West African example
The Children’s Network Sierra Leone (KNSL) is an NGO formed in Berlin in 2003. It is a typical example of a diaspora community’s useful involvement. KNSL is active in the southern Pujehun District that was particularly hard hit by civil war violence.
The KNSL’s goal is to fight Sierra Leone’s poverty and lack of education as well as dearth of prospects. Children from poor families need the opportunity to attend school, and people in general need to be shown how to settle disputes without resorting to violence. Local experts are given training in the area of conflict management, and discussion fora and lectures serve to debate options of community development. Panel and radio discussions are held, tackling issues such as social justice, poverty reduction and youth unemployment. Moreover, there are students’ or women’s evenings.

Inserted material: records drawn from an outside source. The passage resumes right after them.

Calculated properties

According to DFT (r2SCAN), Mn$_3$Pd$_5$ (space group P4/mmm, #123) (ferromagnetic) has a volume of 15.1 Å³/atom.
According to PBEsol+DMFT, SrFeCr2O8 (space group P-3m1) (+2% uniaxial strain along [11-20]) has a maximum long-time d-shell magnetic moment in the paramagnetic phase of 4.581 μ_B and a largest unscreened (instantaneous) d-shell local moment of 4.630 μ_B.
According to DFT (r2SCAN), silicon dioxide (space group P2$_1$2$_1$2$_1$, #19) (+1% biaxial strain parallel to (001), zero out-of-plane strain) has an effective mass of electrons of 0.55 m_e. In experiments on SiO2 (amorphous), the electron mass is 0.5 m_e (film, tunnelling effective mass, thermally grown thin oxide, Fowler-Nordheim tunnelling).
According to rigid-ion Morse (force field), titanium orthosilicate (space group Pmmm, #47) has an arithmetic mean of the Voigt and Reuss shear moduli of 128.3 GPa, a polycrystalline Young's modulus (Hill) of 331.4 GPa, a polycrystalline Poisson's ratio ν (Hill average) of 0.291, a longitudinal acoustic velocity (polycrystalline average) of 10.28 km s⁻¹, an aggregate shear-wave velocity V$_S$ of 5.577 km s⁻¹ and a θ$_D$^el of 878.1 K.
According to DFT (LDA), Hg$_6$TeS$_5$ (space group P31m, #157) has an arithmetic mean of the Voigt and Reuss shear moduli of 12.22 GPa, a polycrystalline Young's modulus (Hill) of 34.52 GPa, an elastic stiffness coefficient c$_{11}$ of 82.73 GPa, an elastic stiffness coefficient c$_{33}$ of 94.38 GPa, an elastic stiffness coefficient c$_{44}$ of 10.84 GPa and a polycrystalline Poisson's ratio ν (Hill average) of 0.413.
At the DFT (PBEsol) level, SiSn (space group P-4m2, #115) shows a computed band-gap energy of 0.00 eV.
According to GFN1-xTB (tight binding), SnZr3S4Se4 (space group P3m1) (remark: doubtful: it relaxed to a cell whose proportions differ from the given one's by over 8%) has an elastic stiffness coefficient c$_{33}$ of 56.54 GPa, an elastic stiffness coefficient c$_{44}$ of 6.37 GPa and a polycrystalline Poisson's ratio ν (Hill average) of 0.349.
According to DFT (LDA), Ag3RuF7 (space group Cm) (remark: doubtful: it includes the strain energy of another functional's geometry) has a formation enthalpy of -1.39 eV/atom.
At the SevenNet-l3i5 (machine-learned potential) level, FePt$_3$Ni$_8$ (space group P2/m, #10) shows an arithmetic mean of the Voigt and Reuss shear moduli of 76.69 GPa, a polycrystalline Young's modulus (Hill) of 204.5 GPa, a polycrystalline Poisson's ratio ν (Hill average) of 0.333, a longitudinal acoustic velocity (polycrystalline average) of 4.918 km s⁻¹, an aggregate shear-wave velocity V$_S$ of 2.460 km s⁻¹ and a θ$_D$^el of 357.6 K.
According to DFT (PBEsol), LaErCu2Si2 (space group P-3m1) has a volume of 19.1 Å³/atom.
According to DFT (r2SCAN), bismuth phosphide (space group R3m, #160) (under 0.5 GPa) has a volume of 25.8 Å³/atom.
According to MACE-MPA-0 (machine-learned potential), Sn$_8$S$_5$SeTe$_2$ (space group P2/m, #10) (remark: without LO-TO splitting) has an ω$_{max}$(Γ) of 213 cm⁻¹.
According to DFT (PBEsol), CrCo$_6$Sn (space group P4/mmm, #123) (remark: doubtful) has a volume of 11.3 Å³/atom.
According to PBEsol+DMFT, IrNi7 (space group Fm-3m) (+3% uniaxial strain along [001], other dimensions held) has a computed band-gap energy of 0.00 eV.
At the vdW-DF-C09 level, Ba$_3$SSe$_2$ (space group Immm, #71) (shear strain of +4.5% between the [001] and [100] directions) shows a harmonic average of the effective mass of holes over crystal directions of 0.477 m_e.
At the PBE0 level, Ba$_2$FeH$_6$ (space group Fm-3m, #225) shows a computed E$_g$^dir of 3.934 eV and an optical transition energy (median) of 9.745 eV.
At the PET-OMAD-S+D3(BJ) (machine-learned potential) level, Rb3Cl2Br (space group P-3m1) shows an elastic stiffness coefficient c$_{44}$ of 15.64 GPa, a polycrystalline Poisson's ratio ν (Hill average) of 0.297, a longitudinal acoustic velocity (polycrystalline average) of 3.013 km s⁻¹, an aggregate shear-wave velocity V$_S$ of 1.618 km s⁻¹ and a θ$_D$^el of 165.1 K.
At the SevenNet-l3i5 (machine-learned potential) level, mercury(I) fluoride (space group Fm-3m, #225) (remark: doubtful: it includes the strain energy of another functional's geometry) shows a formation enthalpy of -0.91 eV/atom. As measured, Hg2F2 (I4/mmm) has a formation enthalpy of -485 kJ/mol, or -1.26 eV/atom (298 K).
According to PBEsol+D3(BJ), monoclinic Cu2GeS2Te2Zn (space group C2, monoclinic) ((001) plane strained biaxially by +2.4%) (remark: doubtful: the gap is so narrow that the bands may be crossed or inverted) has a computed band-gap energy of 0.02 eV.
According to hybrid DFT (HSE06), Hf$_2$Cr$_3$Si (space group P6$_3$/mmc, #194) (remark: doubtful: it includes the strain energy of another functional's geometry) has a formation enthalpy of 0.20 eV/atom.
At the MACE-MPA-0 (machine-learned potential) level, AlPbSb (space group P-3m1, #164) (remark: doubtful: it relaxed to a cell whose proportions differ from the given one's by over 8%) shows a bulk elastic modulus of 41 GPa.
According to MACE-MPA-0 (machine-learned potential), Ir$_3$GaGe$_2$ (space group P6/mmm, #191) has an elastic stiffness coefficient c$_{44}$ of 48.19 GPa, a polycrystalline Poisson's ratio ν (Hill average) of 0.330, a longitudinal acoustic velocity (polycrystalline average) of 4.713 km s⁻¹, an aggregate shear-wave velocity V$_S$ of 2.376 km s⁻¹ and a θ$_D$^el of 307.8 K.
At the SCAN level, AgAlGeO$_4$ (space group I-4, #82) ((001) biaxial strain, ε = -1.2%) shows a harmonic average of the effective mass of holes over crystal directions of 3.424 m_e.
According to DFT (r2SCAN), half-Heusler VCoSb (parallel spin alignment) has a volume of 16.4 Å³/atom.
At the hybrid DFT (HSE06) level, Y5ScSb6 (space group C2/m) (+1.5% biaxial strain in the (001) plane) shows an electronic DOS in a window of about ±0.4 eV centered on the Fermi energy of 0.105 states/eV per atom.
At the HSE06+D3 level, calcium astatide (space group P-3m1, #164) ((0001) biaxial strain, ε = +1%) shows a lattice strain perpendicular to the (0001) planes of -0.829 %.
At the DFT (r2SCAN) level, Zr$_3$TiSb$_4$ (space group P-3m1, #164) shows a D$_{calc}$ of 6.946 g cm⁻³, a mean NN distance of 2.859 Å, a unit cell dimension a of 4.083 Å and a c of 26.78 Å.
At the PET-OMAD-S (machine-learned potential) level, TaTiSi$_3$C$_5$ (space group Cm, #8) (uniaxial strain ∥ [001]: -2%) shows a volume of 11.5 Å³/atom.
According to DFT (r2SCAN), La$_2$Ru$_3$CoGa$_4$ (space group P-4m2, #115) has an elastic stiffness coefficient c$_{33}$ of 142.9 GPa, an elastic stiffness coefficient c$_{44}$ of 16.39 GPa, a polycrystalline Poisson's ratio ν (Hill average) of 0.377, a longitudinal acoustic velocity (polycrystalline average) of 4.255 km s⁻¹, an aggregate shear-wave velocity V$_S$ of 1.890 km s⁻¹ and a θ$_D$^el of 240.4 K.
At the LAK level, NbCr$_4$Mo$_2$ (space group R-3m, #166) shows an electronic DOS in a window of about ±0.2 eV centered on the Fermi energy of 0.556 states/eV per atom.
According to SevenNet-l3i5 (machine-learned potential), ZnPd$_2$In (space group Fm-3m, #225) has a volume of 16.4 Å³/atom.
According to DFT (r2SCAN), KInC$_2$O$_6$ (space group R-3, #148) has an optical transition energy (median) of 11.88 eV.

In 2007, the KNSL set up a library in Sierra Leone and offered the first ever introductory courses in computing, teaching basic skills in internet use and Office programmes. The target group is young people.
General results
The GTZ study shows that any diaspora is normally just as heterogeneous as the population back home. It does not make sense to consider “the diaspora” a monolithic block, with homogenic objectives and interests. Typically, diasporas mirror the conflicts raging in their home country.
Conflict-generated diaspora – the people driven abroad by conflicts – are more likely to get involved in their native country’s affairs than migrants who left looking for work. Refugees’ lives were marked by violence, and traumatisation provides a partial explanation for these people’s different attitude. In any case, the conflict they have experienced must be borne in mind when cooperating with them.
The role of diasporas in reconstruction is not undisputed.
- First of all, personal interest can prove an obstacle in many areas;
- second, diaspora groups are sometimes not accepted in their countries of origin, or not accepted any more, and
- third, the diaspora often does not have adequate experience in reconstruction.
The ability to assess any diaspora accurately is therefore certainly a major challenge. However, cooperation with these people brings many opportunities for promoting peace in crisis countries. The reasons are that
- diaspora communities generally have very good networks, which is conducive to the effectiveness and the sustainability of initiatives;
- they can intervene in all phases as well as zones of conflict thanks to personal contacts in the country of origin and because they are familiar with the culture; and
- members of the diaspora can transfer knowledge and know-how into the country of origin as equals, thus opening up new horizons to those with whom they are interacting with at the local level.
This vast potential must be made use of. Obviously, initiatives to cooperate with the diaspora should be designed to operate over the long-term and follow the “do no harm” principle. Under no circumstances should cooperation contribute to intensifying possible tensions between the diaspora and the people in the home country. Problems and conflicts within the diaspora or between diaspora and country of origin must be addressed. Otherwise, it will prove impossible to cooperate with diaspora communities in a way that is conducive to meaningful development.
Some migrants’ organisations in Germany are involved in peace and reconstruction efforts in their countries of origin. They should link themselves to similar initiatives in their countries of origin. Moreover, many need support to improve their project management and financial management. This holds true both in the country of residence as well as that of origin.
To date, the measures taken by diaspora groups to promote peace at home have been limited to the local level. Nonetheless, they are important contributions to peace and development in the countries concerned. Apart from serving reconciliation purposes, they also contribute to infrastructure reconstruction and the creation of new outlooks once war and strife have ended.